The Ethiopian Civil War, which had raged for nearly two decades, ended abruptly with Mengistu's departure.
Exile and Impunity
Mengistu Haile Mariam still lives in Harare, Zimbabwe, more than three decades after his flight from Ethiopia. He resides in a comfortable suburb, protected by Mugabe's government and, even after Mugabe's death in 2019, by a Zimbabwean establishment unwilling to extradite him.
In 2006, an Ethiopian court found Mengistu guilty of genocide in absentia. He was sentenced to death. The verdict covered the killings of thousands of people, including Emperor Haile Selassie and numerous officials executed without trial. It was one of only a handful of times an African court has convicted a former head of state of genocide.
The verdict means nothing as long as Mengistu remains in Zimbabwe.
He has given occasional interviews from exile, defending his actions as necessary to save Ethiopia from disintegration. He denies personal responsibility for the Red Terror, claiming the Derg made collective decisions. Members of the Derg, interviewed from prison, have contradicted him, saying he conspired and was in full agreement with their decisions.
His government is estimated to be responsible for the deaths of between five hundred thousand and two million Ethiopians. The lower figure likely undercounts the famine dead; the higher figure may include deaths that cannot be directly attributed to government policy. The true number will never be known.
The Psychology of Power
What made Mengistu? Historians have puzzled over this question for decades.
One Ethiopian academic, Bahru Zewde, noted that Mengistu possessed "a special ability to size up situations and persons." Some observers charitably equated this with intelligence. Bahru was more precise: it was closer to street smarts, what Ethiopians call "aradanat"—a kind of inner-city cunning, an ability to survive and manipulate.
There was also his background—the son of a corporal and a servant, with darker skin and features that marked him as an outsider among Ethiopia's highland elite. When he finally achieved power, he gave a speech addressing this directly: "In this country, some aristocratic families automatically categorize persons with dark skin, thick lips, and kinky hair as slaves. Let it be clear to everybody that I shall soon make these ignoramuses stoop and grind corn!"
The speech reveals something essential. This was a man who had internalized the prejudice directed against him and transformed it into rage. The aristocrats who had looked down on him would pay. And they did—in blood.
The Weight of History
Ethiopia today is a different country from the one Mengistu ruled, though not necessarily a freer one. The Tigray People's Liberation Front that helped overthrow him would itself become the dominant force in Ethiopian politics for nearly three decades, before being sidelined and eventually fighting a devastating civil war from 2020 to 2022.
Eritrea did achieve its independence in 1993, following a referendum. The decades-long war that Mengistu tried to win through force ultimately ended in partition.

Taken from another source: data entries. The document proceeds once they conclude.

Computed values

Ni8AuInSn2 in P3m1
functional: WC
computed electronic band gap: 0.00 eV

tetragonal intermetallic Hf₃NbFe₄ in P4/mmm, No. 123
functional: PBEsol+DMFT
computed electronic band gap: 0.00 eV

NbGa in Pnma
functional: HISS
computed electronic band gap: 0.00 eV

monoclinic Cd₆Zn₄Se₂TeS₇ in Pm, No. 6
functional: B3LYP
computed electronic band gap: 1.40 eV

Co3Au2AgPb2 in Amm2
functional: PBEsol
computed electronic band gap: 0.00 eV

Mn5Co6Zn in Cmmm
functional: PBEsol
computed electronic band gap: 0.00 eV

monoclinic SiH₄ in C2/c, No. 15, under 2 GPa
functional: HSE06+D3
computed electronic band gap: 6.50 eV

L12 Pd₃Au in Pm-3m, No. 221
functional: PBEsol
computed electronic band gap: 0.00 eV

orthorhombic intermetallic CoNi₅ in Cmmm, No. 65
functional: r2SCAN
computed electronic band gap: 0.00 eV

trigonal ordered W₀.₅Mo₀.₅Se₃ in P3m1, No. 156
functional: HSE06
computed electronic band gap: 0.00 eV

monoclinic ordered CdS₀.₇₅Se₀.₂₅ in Pm, No. 6, +3% shear, axes [100] and [001]
functional: HSE06
computed electronic band gap: 1.91 eV

Ni2PdAuSn2 in P4/nmm
functional: HSE06
computed electronic band gap: 0.00 eV

tetragonal intermetallic LaZrPd₆ in P4/mmm, No. 123, +1.5% [100] uniaxial strain
functional: AM05
computed electronic band gap: 0.00 eV

monoclinic HfPt₂Se₃Te₃ in Cm, No. 8, in the VPt₂Se₃Te₃ lattice
functional: HSE06
computed electronic band gap: 0.00 eV

trigonal In₅AlP₄Sb₂ in P3m1, No. 156
functional: HSE06
computed electronic band gap: 0.00 eV

trigonal cadmium oxide (CdO) in P3₂21, No. 154, in the HgO lattice
functional: HSE06
remark: doubtful: a control may not isolate what it is meant to, or may not be quite as described
computed electronic band gap: 0.32 eV
expt.: unstrained CdO (rocksalt, Fm-3m): band gap = 0.84 eV (300 K, indirect)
{"compound": "monoclinic Cd1 Mg1 S3 Se1 Zn2", "space_group": "#8", "method": "PET-OMAD-S (machine-learned potential)", "transverse wave speed cT in a polycrystalline solid [km s⁻¹]": 2.335, "Debye temperature from elastic wave velocities [K]": 278.3}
In the lab, Cs2UO4 (I4/mmm) shows a = 4.38, c = 14.79 Å (K2MgF4 type) and a density of 6.59 g/cm³ (ceramic, 298 K, theoretical density from X-ray lattice parameters, spark plasma sintered sample, powder XRD). Cs2UO4 (I4/mmm) was studied in hybrid DFT (HSE06), where its cell length a equals 4.396 angstrom, its lattice parameter c equals 15.10 angstrom, its crystal density equals 6.463 g cm⁻³, its mean NN distance equals 2.339 angstrom and its minimum distance between any two atoms equals 1.901 angstrom.

Platinum at the germanium position in chalcopyrite ZnGeP$_{2}$ (1 in 8) was studied in DFT (r2SCAN), where its cell length a equals 5.465 angstrom, its lattice parameter c equals 10.62 angstrom, its mean dopant–neighbour distance over the 4 closest atoms equals 2.297 angstrom and its volumetric strain based on volume per atom equals -0.408 %.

Computed values

ordered TiSe0.5S0.5 [No. 25], (010) biaxial strain, ε = +3.6% by PBE -> strain energy per atom 33.30 meV/atom, mean biaxial stress (tension positive) 8.825 GPa
SnZnO2 [No. 99] by r2SCAN (remark: doubtful) -> mh* (harmonic average over directions) 1.115 m₀
ordered In0.5Ga0.5Se [No. 186], (0001) biaxial strain, ε = -1.5% by HSE06@PBE -> computed Eg^dir 1.429 eV
ordered IrCl1.5Br1.5 [No. 6] by PBE+D3(BJ) -> formation energy per atom -0.45 eV/atom
Nb2Se5 [I4/mmm] by GFN1-xTB (tight binding) (remark: doubtful: it relaxed to a cell whose proportions differ from the given one's by over 8%) -> volume 37.3 A^3/atom
BaZrTe3 [No. 62] by r2SCAN -> formation energy per atom -1.48 eV/atom
Ge5Sn7 [No. 25] by AM05 -> mean density of states in a window of roughly ±0.4 eV centred on EF 0.087 states/eV per atom
SnGe9 [R3m] by PBEsol (remark: doubtful) -> mean density of states in a window of roughly ±0.2 eV centred on EF 0.048 states/eV per atom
| Crystal | Space group | Method | Result |
|---|---|---|---|
| In<sub>2</sub>PdLaSi | Imm2 | PBEsol | bulk modulus K 88 GPa |
| BaLuCuSe3 | Cmcm | r2SCAN | CBM effective mass 0.53 m_0 |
Simulation summary

With hybrid DFT (HSE06), we obtain for intermetallic LaZnGa2 (space group #166) an elastic constant C13 of 41.23 GPa, an elastic constant C33 of 105.8 GPa, an elastic constant C44 of 56.70 GPa, a Poisson's ratio (Hill average) of 0.230, a longitudinal speed of sound in a polycrystal of 4.438 km/s and a transverse speed of sound in a polycrystal of 2.627 km/s.

With DFT (r2SCAN), we obtain for tin cadmium mercury sulfide (SnCdHg3S5) (space group #160) (remark: without LO-TO splitting) a highest zone-center phonon frequency of 274 cm-1.

With DFT (r2SCAN), we obtain for GeHf2O8Pb (space group #35) a lowest optical phonon at the zone centre (negative if imaginary) of 74.55 cm⁻¹, a mean lattice thermal conductivity at 300 K of 11.26 W/(m K) and a mean lattice thermal conductivity at 300 K with a single isotope of each element of 11.30 W/(m K).

With DFT-PBEsol, we obtain for ordered Sr0.5Ca0.5O (space group #129) (2:2 superlattice) a shear modulus (Hill average) of 69.94 GPa, a Young's modulus (Hill average) of 171.2 GPa, a Poisson's ratio (Hill average) of 0.224, a longitudinal speed of sound in a polycrystal of 6.749 km/s, a transverse speed of sound in a polycrystal of 4.024 km/s and an elastic Debye temperature of 533.6 K.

Calculated properties

AgNbO3 (R3c); hybrid DFT (HSE06); theoretical smallest direct gap 3.56 eV; theoretical Eg^SOC 3.40 eV; vs expt.: AgNbO3 (Pbcm): band gap 2.8 eV (polycrystal, UV-vis absorption); AgNbO3 (perovskite): band gap 2.8 eV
compound & symmetry & expt. & functional & E_f [eV atom⁻¹] \\
\hline
intermetallic La4RhZn3 & P4/mmm, #123 & - & r2SCAN meta-GGA & -0.4 \\
Mg4CdIn3 & P4/mmm & - & r2SCAN meta-GGA & -0.1 \\
rhodium tin telluride RhSnTe & P21/c, #14 & - & r2SCAN meta-GGA & -0.5 \\
cesium plutonium oxide CsPuO2 & R-3m, #166 & - & r2SCAN meta-GGA & -2.6 \\
InSr2SbTe5 & Cmc21, #36 & - & r2SCAN+rVV10 & -1.0 \\
cubic Cu3N & - & formation enthalpy 17.8 kcal/mol (298 K) & r2SCAN meta-GGA & 0.2 \\
VI2 & R-3m & VI2 (P-3m1): formation enthalpy -263.8 kJ/mol (298 K) & r2SCAN+U+rVV10 & -0.8 \\
intermetallic Mn5Ir & Cmmm, #65 & - & r2SCAN meta-GGA & -0.2 \\
LuFe4Al8 & I4/mmm & - & r2SCAN meta-GGA & -0.4 \\
Ba2Ca2P2S & I4/mmm & - & r2SCAN+rVV10 & -1.5 \\
intermetallic TiAgAl2 & P4/mmm, #123 & - & r2SCAN meta-GGA & -0.3 \\
strontium thorium niobium oxide SrThNb2O8 & I-4, #82 & - & r2SCAN meta-GGA & -3.4 \\
RbBeInF6 & P21/m & - & r2SCAN meta-GGA & -3.1 \\
Rb8As2Te & Immm, #71 & - & r2SCAN+rVV10 & -0.6 \\
magnesium gold zinc phosphide Mg3Au2Zn2P4 & P-3m1, #164 & - & r2SCAN meta-GGA & -0.4 \\
intermetallic Zn2InGa9 & I41/amd, #141 & - & r2SCAN meta-GGA & 0.1 \\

The Solomonic dynasty that Mengistu ended has not been restored. The last emperor's descendants live in exile, occasionally mentioned in discussions about Ethiopian monarchy but with no realistic prospect of return to power. Seven hundred years of history ended with Mengistu—not with a noble transition, but with a pillow pressed against an old man's face, if the rumors are true.
Mengistu himself turns eighty-eight in 2025, if he is still alive. He has outlasted Haile Selassie, outlasted the Soviet Union, outlasted the Cold War that enabled his rise, outlasted his victims. He has never faced justice for his crimes, and at his age, he almost certainly never will.
The Red Terror, the famine, the executions—they have passed from living memory into history. Ethiopians born after Mengistu's fall now have children of their own. The dictator's name is a byword for brutality, but he remains a free man, living out his final years in African sunshine.
There is no tidy moral to this story. Sometimes the villains escape. Sometimes history offers no justice, only memory.